The Modulus of all the roots of a Polynomial are equal to $1$ 
Suppose the real number $\lambda \in (0,1)$, and let $n$ be a positive integer. Prove that all roots of the polynomial $$f\left ( x \right )=\sum_{k=0}^{n}\binom{n}{k}\lambda^{k\left ( n-k \right )}x^{k}$$ have modulus equal to $1.$

The Putnam problem 2014 B4 is similar:  Show that for each positive integer $n,$ all the roots of the polynomial $\sum_{k=0}^n 2^{k(n-k)}x^k$ are real numbers.
 A: The following solution is taken from The Modulus of a Polynomial are the Same on AoPS. For other solutions see A family of polynomials whose zeros all lie on the unit circle on Math Overflow.
The idea is to derive a recursion formula for
$$
f_n(z) = \sum_{k=0}^{n} \binom{n}{k}\lambda^{k(n-k)} z^k 
$$
and prove the statement by induction. $\lambda$ is a fixed real number in the interval $(0, 1)$.
$f_0(z) = 1$ and $f_1(z) = 1+z$ surely have only roots of modulus one.

Work to be completed.
Which Putnam problem does the thread on polynomials with roots of modulus 1 describe as similar? Give its year and label.

Record extracts.
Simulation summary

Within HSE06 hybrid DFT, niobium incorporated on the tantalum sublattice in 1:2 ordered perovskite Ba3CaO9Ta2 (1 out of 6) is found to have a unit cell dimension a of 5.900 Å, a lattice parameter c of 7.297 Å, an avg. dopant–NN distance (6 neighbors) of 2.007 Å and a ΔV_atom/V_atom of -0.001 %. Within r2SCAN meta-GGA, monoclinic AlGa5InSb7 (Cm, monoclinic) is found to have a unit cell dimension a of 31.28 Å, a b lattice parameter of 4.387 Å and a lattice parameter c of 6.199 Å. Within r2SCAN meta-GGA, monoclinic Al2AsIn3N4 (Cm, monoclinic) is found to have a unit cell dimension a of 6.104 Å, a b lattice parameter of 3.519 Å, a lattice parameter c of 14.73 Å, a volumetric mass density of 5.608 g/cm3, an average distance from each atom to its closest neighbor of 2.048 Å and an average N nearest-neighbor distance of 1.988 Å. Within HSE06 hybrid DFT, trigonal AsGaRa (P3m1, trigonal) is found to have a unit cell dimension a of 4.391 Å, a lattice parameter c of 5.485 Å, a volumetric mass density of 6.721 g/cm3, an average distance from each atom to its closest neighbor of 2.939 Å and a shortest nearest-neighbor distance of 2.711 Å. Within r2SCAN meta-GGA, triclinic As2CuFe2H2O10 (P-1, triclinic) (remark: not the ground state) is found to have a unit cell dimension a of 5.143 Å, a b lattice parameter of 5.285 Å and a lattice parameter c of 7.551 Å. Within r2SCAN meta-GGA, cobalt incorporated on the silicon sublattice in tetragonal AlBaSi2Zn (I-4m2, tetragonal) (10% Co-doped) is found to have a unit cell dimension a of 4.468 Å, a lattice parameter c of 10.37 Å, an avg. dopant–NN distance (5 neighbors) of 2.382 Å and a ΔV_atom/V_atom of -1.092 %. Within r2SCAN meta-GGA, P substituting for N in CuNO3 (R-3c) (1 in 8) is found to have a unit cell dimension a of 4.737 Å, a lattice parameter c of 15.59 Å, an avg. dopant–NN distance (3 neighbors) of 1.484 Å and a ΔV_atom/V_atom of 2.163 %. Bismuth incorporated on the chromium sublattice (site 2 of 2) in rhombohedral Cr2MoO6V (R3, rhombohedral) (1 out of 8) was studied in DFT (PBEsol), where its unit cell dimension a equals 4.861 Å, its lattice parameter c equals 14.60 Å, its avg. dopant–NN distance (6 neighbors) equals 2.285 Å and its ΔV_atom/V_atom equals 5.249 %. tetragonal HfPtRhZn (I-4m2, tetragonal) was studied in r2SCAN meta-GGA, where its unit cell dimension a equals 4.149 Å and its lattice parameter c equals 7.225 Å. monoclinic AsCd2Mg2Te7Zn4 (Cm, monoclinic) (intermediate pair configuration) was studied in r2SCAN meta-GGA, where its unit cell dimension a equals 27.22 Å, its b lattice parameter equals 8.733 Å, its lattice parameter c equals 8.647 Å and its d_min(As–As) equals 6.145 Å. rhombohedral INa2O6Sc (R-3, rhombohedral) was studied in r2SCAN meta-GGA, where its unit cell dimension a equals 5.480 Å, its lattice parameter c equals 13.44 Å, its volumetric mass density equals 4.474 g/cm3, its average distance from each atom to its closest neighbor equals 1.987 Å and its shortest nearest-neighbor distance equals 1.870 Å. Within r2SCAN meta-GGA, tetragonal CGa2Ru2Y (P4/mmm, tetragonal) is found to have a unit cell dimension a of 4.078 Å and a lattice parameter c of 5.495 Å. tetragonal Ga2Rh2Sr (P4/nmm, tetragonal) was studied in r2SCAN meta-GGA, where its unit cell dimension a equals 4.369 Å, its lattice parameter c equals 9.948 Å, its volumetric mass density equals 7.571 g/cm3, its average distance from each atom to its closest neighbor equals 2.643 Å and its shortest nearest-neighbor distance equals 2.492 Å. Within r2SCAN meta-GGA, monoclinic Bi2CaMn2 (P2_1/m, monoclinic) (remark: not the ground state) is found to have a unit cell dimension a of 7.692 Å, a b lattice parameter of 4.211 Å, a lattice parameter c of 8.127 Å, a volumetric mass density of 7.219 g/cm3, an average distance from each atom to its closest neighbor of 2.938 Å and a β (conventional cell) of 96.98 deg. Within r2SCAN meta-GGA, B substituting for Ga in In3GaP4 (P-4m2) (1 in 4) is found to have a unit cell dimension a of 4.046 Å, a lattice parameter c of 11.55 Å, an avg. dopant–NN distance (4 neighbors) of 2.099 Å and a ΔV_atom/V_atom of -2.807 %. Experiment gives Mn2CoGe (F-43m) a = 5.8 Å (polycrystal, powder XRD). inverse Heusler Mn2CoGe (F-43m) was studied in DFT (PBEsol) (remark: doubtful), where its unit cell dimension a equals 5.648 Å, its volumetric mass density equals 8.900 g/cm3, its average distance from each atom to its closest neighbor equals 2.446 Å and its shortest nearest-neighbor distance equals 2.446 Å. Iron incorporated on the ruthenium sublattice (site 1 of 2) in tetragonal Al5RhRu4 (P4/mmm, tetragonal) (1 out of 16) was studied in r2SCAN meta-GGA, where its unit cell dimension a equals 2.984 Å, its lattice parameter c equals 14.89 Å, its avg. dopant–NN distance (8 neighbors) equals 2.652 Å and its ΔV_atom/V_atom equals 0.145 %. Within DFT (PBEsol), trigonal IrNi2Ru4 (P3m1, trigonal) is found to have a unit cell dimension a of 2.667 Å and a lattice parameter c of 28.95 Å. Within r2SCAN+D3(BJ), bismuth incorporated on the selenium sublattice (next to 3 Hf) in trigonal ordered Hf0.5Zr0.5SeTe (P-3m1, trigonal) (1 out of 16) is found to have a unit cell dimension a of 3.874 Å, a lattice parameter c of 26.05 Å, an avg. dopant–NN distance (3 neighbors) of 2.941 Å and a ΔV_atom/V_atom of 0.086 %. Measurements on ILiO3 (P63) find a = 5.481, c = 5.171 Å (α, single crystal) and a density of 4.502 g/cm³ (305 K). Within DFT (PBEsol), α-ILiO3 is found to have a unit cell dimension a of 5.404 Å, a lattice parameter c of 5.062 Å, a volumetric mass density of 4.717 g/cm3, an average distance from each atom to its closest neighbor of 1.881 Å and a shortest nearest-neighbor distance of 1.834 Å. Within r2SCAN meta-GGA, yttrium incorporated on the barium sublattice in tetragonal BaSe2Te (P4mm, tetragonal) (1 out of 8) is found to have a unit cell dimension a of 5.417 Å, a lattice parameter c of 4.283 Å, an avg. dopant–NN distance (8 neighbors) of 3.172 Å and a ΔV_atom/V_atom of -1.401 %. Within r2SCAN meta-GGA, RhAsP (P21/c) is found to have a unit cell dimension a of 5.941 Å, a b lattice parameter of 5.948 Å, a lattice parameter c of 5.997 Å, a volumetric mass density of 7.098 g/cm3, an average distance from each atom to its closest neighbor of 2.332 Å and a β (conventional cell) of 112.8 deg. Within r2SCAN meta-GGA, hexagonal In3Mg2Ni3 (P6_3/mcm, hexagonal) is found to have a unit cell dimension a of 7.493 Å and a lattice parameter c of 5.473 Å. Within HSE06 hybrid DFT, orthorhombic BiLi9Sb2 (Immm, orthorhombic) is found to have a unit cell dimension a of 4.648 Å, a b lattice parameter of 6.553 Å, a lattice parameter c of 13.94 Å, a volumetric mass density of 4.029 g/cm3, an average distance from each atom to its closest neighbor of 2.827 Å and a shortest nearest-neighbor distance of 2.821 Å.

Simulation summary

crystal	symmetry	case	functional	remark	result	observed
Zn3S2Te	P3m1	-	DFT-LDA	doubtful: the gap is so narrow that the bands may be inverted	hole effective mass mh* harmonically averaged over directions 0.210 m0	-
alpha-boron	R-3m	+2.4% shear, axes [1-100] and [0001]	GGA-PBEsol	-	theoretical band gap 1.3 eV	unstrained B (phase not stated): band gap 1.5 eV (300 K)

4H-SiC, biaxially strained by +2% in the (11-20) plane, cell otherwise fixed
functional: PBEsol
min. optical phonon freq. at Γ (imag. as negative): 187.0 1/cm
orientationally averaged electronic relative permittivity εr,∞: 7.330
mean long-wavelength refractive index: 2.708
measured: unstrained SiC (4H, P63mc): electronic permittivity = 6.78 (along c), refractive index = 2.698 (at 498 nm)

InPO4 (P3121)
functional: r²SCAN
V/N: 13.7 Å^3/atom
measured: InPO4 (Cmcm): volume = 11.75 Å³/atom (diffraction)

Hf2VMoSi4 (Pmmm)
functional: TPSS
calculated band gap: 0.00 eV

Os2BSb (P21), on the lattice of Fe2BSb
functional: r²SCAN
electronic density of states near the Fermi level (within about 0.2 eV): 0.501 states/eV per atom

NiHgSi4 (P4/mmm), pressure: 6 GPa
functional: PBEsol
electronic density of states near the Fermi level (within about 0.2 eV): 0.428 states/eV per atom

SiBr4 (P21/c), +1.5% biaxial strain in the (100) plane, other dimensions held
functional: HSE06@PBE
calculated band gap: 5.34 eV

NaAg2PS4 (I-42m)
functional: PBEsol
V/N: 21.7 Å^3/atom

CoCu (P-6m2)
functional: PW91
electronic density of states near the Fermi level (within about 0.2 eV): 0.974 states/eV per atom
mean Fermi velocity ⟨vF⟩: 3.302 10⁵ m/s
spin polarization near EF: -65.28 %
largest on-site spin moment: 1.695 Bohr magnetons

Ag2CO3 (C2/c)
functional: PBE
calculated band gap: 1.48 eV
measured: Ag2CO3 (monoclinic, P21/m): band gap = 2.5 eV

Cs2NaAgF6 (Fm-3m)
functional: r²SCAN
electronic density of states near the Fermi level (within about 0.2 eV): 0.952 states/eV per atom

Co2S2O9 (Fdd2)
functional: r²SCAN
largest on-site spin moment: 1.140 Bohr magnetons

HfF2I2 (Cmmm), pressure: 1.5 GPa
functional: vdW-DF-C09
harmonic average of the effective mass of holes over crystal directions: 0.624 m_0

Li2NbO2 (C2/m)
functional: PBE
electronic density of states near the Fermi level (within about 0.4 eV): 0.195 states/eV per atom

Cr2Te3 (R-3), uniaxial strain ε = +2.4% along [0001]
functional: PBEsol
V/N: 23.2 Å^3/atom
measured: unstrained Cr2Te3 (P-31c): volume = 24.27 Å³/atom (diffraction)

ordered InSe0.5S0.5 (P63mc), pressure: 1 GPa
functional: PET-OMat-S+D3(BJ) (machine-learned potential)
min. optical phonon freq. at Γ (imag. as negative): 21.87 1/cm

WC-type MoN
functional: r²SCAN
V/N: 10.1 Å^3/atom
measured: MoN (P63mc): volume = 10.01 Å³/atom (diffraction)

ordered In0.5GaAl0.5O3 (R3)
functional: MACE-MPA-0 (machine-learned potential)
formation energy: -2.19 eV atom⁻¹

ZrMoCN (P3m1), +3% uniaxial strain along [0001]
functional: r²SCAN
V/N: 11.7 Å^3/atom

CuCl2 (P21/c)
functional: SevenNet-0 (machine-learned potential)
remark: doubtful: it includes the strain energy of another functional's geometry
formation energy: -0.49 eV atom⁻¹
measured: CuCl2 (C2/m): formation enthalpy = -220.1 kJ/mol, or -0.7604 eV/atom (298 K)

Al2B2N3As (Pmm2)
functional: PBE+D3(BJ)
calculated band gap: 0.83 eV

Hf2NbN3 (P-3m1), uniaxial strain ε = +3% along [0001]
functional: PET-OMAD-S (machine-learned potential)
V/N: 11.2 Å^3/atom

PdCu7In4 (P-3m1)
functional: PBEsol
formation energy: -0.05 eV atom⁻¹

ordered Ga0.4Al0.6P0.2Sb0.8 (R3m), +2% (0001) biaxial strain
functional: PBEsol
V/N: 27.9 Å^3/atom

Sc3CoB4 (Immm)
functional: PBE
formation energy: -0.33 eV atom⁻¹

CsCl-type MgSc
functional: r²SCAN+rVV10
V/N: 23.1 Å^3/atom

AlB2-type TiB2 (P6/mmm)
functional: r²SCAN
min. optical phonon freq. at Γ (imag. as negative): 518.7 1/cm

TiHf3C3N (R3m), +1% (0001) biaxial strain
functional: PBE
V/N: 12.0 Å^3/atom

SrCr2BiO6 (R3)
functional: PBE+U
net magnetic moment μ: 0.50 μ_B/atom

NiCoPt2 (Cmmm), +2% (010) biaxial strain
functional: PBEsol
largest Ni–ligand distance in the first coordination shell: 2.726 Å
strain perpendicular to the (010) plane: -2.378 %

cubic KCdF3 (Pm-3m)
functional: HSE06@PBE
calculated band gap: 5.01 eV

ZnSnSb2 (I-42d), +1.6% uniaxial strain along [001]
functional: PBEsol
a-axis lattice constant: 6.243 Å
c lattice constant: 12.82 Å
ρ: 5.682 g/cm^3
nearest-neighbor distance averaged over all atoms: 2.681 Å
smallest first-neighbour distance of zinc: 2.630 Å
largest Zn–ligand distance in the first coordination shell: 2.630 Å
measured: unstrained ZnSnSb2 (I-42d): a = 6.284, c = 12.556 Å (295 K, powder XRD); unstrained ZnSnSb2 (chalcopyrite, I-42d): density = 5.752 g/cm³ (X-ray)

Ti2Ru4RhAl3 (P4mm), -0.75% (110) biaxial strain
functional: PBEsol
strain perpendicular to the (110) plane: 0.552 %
==
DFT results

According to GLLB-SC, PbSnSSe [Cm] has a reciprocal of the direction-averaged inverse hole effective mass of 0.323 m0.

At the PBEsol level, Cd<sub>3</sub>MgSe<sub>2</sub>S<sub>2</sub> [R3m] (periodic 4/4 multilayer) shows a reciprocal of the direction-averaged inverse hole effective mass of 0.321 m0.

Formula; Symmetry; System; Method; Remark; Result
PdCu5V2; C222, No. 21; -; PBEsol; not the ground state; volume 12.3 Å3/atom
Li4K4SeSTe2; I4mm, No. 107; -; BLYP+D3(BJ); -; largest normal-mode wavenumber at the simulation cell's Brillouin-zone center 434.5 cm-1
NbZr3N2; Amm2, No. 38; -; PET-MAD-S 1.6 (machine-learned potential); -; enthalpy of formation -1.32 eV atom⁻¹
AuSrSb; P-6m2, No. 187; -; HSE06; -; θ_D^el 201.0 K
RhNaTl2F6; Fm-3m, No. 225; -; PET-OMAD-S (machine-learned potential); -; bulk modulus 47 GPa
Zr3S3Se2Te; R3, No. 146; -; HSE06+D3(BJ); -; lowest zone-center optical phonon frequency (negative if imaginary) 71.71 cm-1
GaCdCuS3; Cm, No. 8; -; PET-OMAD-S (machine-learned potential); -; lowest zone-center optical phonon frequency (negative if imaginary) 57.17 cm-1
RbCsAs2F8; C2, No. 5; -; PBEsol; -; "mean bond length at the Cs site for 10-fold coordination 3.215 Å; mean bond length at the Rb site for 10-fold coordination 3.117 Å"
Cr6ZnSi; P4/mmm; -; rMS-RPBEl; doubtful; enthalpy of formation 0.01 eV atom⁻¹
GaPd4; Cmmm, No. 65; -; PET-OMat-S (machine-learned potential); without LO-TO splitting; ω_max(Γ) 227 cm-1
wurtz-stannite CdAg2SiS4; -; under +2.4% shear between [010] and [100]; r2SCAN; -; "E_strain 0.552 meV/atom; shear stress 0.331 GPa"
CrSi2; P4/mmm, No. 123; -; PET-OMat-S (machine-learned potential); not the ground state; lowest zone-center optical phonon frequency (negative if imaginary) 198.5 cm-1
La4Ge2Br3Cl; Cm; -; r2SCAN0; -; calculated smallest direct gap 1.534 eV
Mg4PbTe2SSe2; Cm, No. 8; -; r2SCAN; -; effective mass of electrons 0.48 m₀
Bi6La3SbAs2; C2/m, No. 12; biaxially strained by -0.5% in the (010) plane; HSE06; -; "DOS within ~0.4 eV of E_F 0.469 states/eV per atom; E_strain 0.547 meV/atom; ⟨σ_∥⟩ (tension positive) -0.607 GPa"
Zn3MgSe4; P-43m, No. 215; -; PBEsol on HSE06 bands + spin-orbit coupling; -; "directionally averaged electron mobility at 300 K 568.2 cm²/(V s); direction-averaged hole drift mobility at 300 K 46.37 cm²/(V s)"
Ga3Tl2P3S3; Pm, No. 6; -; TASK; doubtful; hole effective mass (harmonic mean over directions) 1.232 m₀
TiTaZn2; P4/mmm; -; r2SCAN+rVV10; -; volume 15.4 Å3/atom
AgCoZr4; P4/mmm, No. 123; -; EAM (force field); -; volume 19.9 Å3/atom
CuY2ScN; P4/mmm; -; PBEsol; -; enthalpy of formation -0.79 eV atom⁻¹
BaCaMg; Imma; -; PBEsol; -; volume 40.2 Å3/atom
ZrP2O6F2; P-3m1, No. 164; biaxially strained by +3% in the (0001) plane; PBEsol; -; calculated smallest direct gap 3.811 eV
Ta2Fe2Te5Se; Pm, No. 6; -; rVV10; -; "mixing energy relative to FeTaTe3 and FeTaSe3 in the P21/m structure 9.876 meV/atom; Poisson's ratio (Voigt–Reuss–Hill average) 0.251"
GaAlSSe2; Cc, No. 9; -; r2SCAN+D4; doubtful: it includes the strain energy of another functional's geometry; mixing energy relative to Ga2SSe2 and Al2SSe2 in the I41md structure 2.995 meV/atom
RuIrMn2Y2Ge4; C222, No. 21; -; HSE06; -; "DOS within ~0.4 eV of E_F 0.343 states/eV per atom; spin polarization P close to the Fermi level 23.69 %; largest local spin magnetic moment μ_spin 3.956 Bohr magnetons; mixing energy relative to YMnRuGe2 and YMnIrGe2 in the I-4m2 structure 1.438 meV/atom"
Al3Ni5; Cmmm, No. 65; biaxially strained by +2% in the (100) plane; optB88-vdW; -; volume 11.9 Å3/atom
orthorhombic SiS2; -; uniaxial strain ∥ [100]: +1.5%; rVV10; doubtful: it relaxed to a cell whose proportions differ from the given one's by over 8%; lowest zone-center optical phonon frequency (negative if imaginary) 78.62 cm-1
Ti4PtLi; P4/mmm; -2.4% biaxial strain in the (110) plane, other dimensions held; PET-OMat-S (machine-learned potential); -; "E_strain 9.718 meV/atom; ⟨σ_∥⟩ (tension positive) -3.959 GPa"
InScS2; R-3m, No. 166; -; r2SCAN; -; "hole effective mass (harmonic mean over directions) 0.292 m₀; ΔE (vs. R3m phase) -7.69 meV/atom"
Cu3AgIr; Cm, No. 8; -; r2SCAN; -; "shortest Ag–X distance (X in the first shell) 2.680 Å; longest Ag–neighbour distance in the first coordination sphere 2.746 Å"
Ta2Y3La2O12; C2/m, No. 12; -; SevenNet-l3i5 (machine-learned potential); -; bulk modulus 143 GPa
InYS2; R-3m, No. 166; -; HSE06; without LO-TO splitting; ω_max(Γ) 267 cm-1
...
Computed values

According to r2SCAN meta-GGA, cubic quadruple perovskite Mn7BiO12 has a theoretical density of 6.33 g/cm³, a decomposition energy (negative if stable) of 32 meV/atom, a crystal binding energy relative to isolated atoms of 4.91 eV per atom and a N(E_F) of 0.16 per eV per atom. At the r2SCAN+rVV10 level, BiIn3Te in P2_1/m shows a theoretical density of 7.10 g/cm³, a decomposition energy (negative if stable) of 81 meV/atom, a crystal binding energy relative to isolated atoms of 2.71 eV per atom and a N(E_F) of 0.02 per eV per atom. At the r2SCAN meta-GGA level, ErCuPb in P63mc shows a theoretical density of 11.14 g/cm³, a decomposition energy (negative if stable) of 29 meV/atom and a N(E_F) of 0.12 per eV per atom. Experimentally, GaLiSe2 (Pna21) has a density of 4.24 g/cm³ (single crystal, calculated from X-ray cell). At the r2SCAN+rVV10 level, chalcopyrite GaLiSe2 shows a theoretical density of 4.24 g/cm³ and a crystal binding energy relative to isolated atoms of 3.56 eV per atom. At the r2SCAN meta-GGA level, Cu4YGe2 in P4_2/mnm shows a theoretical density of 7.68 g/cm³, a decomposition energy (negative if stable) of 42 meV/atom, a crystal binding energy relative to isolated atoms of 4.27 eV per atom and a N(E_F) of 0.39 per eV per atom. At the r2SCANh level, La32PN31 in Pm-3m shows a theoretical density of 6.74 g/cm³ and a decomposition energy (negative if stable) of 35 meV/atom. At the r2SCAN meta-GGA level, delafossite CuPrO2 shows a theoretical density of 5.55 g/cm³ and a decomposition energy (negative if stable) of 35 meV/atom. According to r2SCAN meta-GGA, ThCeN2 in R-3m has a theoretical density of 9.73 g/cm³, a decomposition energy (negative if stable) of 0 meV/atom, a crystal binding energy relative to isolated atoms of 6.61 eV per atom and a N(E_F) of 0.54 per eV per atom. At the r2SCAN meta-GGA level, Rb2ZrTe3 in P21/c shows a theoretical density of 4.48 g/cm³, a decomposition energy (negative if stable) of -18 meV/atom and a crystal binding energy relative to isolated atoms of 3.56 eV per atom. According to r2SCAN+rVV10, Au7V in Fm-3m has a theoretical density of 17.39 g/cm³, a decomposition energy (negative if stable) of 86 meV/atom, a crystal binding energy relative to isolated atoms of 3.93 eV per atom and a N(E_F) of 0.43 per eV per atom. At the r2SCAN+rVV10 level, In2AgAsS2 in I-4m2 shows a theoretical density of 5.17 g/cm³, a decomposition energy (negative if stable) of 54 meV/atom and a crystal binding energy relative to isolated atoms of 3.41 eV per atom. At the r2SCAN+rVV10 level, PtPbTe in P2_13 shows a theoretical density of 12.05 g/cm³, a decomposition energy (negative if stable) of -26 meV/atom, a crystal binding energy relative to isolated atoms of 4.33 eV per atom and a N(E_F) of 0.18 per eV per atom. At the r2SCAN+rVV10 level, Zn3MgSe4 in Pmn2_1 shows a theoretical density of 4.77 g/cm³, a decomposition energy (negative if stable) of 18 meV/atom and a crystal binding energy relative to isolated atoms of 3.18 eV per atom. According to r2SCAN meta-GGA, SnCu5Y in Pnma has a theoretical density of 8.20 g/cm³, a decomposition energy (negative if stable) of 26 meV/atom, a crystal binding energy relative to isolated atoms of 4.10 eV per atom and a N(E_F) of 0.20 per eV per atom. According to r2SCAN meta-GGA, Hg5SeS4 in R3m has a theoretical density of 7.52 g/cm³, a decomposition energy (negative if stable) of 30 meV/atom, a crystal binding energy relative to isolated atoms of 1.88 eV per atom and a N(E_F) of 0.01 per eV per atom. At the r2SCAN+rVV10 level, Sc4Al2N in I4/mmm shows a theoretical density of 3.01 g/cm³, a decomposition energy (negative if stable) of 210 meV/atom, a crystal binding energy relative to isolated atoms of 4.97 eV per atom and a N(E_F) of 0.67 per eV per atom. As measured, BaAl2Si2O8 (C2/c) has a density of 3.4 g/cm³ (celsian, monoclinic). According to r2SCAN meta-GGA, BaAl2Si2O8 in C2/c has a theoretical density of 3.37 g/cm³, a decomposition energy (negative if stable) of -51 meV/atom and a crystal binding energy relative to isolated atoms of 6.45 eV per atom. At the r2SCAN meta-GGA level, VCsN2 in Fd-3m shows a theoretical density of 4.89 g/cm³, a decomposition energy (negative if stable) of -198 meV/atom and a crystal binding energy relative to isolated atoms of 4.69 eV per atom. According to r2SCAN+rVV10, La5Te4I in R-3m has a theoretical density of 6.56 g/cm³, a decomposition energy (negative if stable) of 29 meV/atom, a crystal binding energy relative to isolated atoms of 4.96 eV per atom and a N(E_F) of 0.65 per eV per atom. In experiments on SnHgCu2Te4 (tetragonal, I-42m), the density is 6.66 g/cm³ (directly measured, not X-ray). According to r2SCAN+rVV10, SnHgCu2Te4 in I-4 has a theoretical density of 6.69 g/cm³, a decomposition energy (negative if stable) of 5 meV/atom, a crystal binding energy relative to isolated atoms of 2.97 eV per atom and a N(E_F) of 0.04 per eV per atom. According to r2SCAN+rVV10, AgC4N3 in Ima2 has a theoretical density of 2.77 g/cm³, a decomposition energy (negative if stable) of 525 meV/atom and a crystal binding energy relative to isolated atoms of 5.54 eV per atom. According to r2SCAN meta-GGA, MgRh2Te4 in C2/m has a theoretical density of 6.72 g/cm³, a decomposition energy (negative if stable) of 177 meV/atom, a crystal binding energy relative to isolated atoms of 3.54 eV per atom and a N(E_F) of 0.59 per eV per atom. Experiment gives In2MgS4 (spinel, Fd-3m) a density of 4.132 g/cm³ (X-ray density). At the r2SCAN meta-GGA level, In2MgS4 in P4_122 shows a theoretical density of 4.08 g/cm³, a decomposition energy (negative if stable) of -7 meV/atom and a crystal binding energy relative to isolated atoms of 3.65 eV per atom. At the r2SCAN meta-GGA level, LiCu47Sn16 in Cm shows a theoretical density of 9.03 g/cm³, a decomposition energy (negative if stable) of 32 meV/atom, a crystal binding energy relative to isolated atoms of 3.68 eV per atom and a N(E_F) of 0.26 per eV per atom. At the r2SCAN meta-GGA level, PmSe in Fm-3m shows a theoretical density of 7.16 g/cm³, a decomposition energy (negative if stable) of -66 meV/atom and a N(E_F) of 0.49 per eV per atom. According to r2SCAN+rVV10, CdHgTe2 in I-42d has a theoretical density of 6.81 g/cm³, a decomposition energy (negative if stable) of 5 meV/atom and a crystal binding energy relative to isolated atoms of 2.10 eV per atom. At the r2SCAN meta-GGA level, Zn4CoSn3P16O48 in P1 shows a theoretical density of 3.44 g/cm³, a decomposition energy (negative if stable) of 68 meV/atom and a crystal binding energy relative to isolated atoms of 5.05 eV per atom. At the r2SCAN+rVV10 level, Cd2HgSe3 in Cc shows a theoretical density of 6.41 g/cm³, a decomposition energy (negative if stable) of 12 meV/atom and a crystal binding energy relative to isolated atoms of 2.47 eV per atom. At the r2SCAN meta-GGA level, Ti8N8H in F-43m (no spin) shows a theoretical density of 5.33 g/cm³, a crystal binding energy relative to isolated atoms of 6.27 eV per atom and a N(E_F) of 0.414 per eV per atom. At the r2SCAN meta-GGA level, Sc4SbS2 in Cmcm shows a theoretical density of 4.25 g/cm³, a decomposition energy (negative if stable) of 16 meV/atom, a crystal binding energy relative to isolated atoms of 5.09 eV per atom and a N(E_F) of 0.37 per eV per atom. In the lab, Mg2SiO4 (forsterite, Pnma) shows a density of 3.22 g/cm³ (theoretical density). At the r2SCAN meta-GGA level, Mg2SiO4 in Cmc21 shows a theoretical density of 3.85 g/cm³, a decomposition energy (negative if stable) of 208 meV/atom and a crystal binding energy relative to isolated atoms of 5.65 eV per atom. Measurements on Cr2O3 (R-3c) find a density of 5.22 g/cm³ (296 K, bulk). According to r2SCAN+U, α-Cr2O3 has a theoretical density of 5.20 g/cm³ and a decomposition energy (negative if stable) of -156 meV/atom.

Output for this exercise.
2014 B4